*Task item:* Output all of the records again, exactly as written.

*Data entries:*

^^^^^^^^

First-principles data

Task: estimate the PBE result for Mn$_3$Ni$_3$SbP$_2$ (P-6).
Answer: unit-cell edge length a 6.124 angstrom, c-axis length 3.530 angstrom, ρ 7.598 g/cm³ and average nearest-neighbor distance 2.352 angstrom

Q: What does PBEsol give for Sc$_4$CdPb (P-6m2) (ε_[1-100] = +3%, uniaxial)?
A: The unit-cell edge length a is 5.102 angstrom, the c-axis length is 6.177 angstrom, the ρ is 6.104 g/cm³, the average nearest-neighbor distance is 2.954 angstrom, the d$_{min}$(Pb–first shell) is 2.897 angstrom and the longest Pb bond length in the first coordination shell is 3.404 angstrom.

Q: What does LDA give for SnSi$_5$ (C2/m) (under biaxial strain of +1.5% in the (100) plane)?
A: The unit-cell edge length a is 13.06 angstrom, the lattice parameter b is 4.006 angstrom, the c-axis length is 11.36 angstrom, the ρ is 3.216 g/cm³, the average nearest-neighbor distance is 2.382 angstrom and the d$_{min}$(Si–first shell) is 2.301 angstrom.

Q: What does PBEsol give for B31 nickel monosilicide (under biaxial strain of -0.8% in the (001) plane)?
A: The unit-cell edge length a is 5.041 angstrom, the lattice parameter b is 3.349 angstrom, the c-axis length is 5.552 angstrom, the ρ is 6.150 g/cm³, the average nearest-neighbor distance is 2.258 angstrom and the d$_{min}$(Si–first shell) is 2.258 angstrom.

^^^^^^^^

*Result:*
First-principles data

Task: estimate the PBE result for Mn$_3$Ni$_3$SbP$_2$ (P-6).
Answer: unit-cell edge length a 6.124 angstrom, c-axis length 3.530 angstrom, ρ 7.598 g/cm³ and average nearest-neighbor distance 2.352 angstrom

Q: What does PBEsol give for Sc$_4$CdPb (P-6m2) (ε_[1-100] = +3%, uniaxial)?
A: The unit-cell edge length a is 5.102 angstrom, the c-axis length is 6.177 angstrom, the ρ is 6.104 g/cm³, the average nearest-neighbor distance is 2.954 angstrom, the d$_{min}$(Pb–first shell) is 2.897 angstrom and the longest Pb bond length in the first coordination shell is 3.404 angstrom.

Q: What does LDA give for SnSi$_5$ (C2/m) (under biaxial strain of +1.5% in the (100) plane)?
A: The unit-cell edge length a is 13.06 angstrom, the lattice parameter b is 4.006 angstrom, the c-axis length is 11.36 angstrom, the ρ is 3.216 g/cm³, the average nearest-neighbor distance is 2.382 angstrom and the d$_{min}$(Si–first shell) is 2.301 angstrom.

Q: What does PBEsol give for B31 nickel monosilicide (under biaxial strain of -0.8% in the (001) plane)?
A: The unit-cell edge length a is 5.041 angstrom, the lattice parameter b is 3.349 angstrom, the c-axis length is 5.552 angstrom, the ρ is 6.150 g/cm³, the average nearest-neighbor distance is 2.258 angstrom and the d$_{min}$(Si–first shell) is 2.258 angstrom.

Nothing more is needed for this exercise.